The sulphur-burner O is a small brick vault of sufficient size to hold a vessel S having a capacity of a few quarts. In front the sulphur-burner is provided with a well-fitting door J, which is furnished with a small aperture for the introduction of an iron pipe into the burner. The lead-pipe R leads from O to the bottom of the wash-vessel W, and from the lid of the latter rises a pipe R1, and runs along the bottom of the trough filled with water. This trough is provided with a wooden lid and the cock H, and by means of the latter the fluid can be discharged into the vessel G.
Fig. 58.
The trough T is filled with water and W is also filled three-quarters full. In the burner O is placed a dish S filled with sulphur, and the latter ignited. The door is then closed and air blown in through A by means of a bellows, the joints of the door J being at the same time luted with clay.
In contact with air, the sulphur burns to sulphur dioxide. The latter is freed in the wash-vessel from sulphur vapor which has been carried along, and passes from R1 through the numerous perforations into the water in T where it is dissolved to sulphurous acid.
Saturation with sulphurous acid of the fluid in the trough is complete when the suffocating odor of the acid is perceptible in the proximity of T. The fluid is then discharged, replaced by water, which is again saturated with sulphuric acid, and so on.
The cakes of glue to be bleached are placed in a trough (Fig. 58), in which are arranged several frames, B, covered with linen. The cakes of glue are placed upon these frames and the trough is filled with sulphurous acid so that it stands a few inches deep over the uppermost frame. The cakes of glue swell up rapidly in the solution of sulphurous acid, and yielding up their salts become bleached.

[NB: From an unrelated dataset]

{"compound": "SnGeTe2", "space_group": "Cm", "method": "GGA-PBEsol", "E_f [eV atom⁻¹]": -0.19}
{"compound": "MgZr3Pt2PdIn2", "space_group": "Amm2, orthorhombic", "method": "HSE", "remark": "doubtful: it includes the strain energy of another functional's geometry", "E_f [eV atom⁻¹]": -0.89}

After twelve hours the fluid is discharged through the cock, H, and if glue of a particularly fine appearance is to be produced the cakes are treated twice more with solution of sulphurous acid.
When bleaching is finished the trough is filled with clean water, in which the glue is allowed to remain for a few hours, when the frames are lifted out and the cakes dried.
By this method glue may be bleached to such an extent as to render it fit as a substitute for gelatine for many purposes, for instance, for the imitation of thin plates of ivory.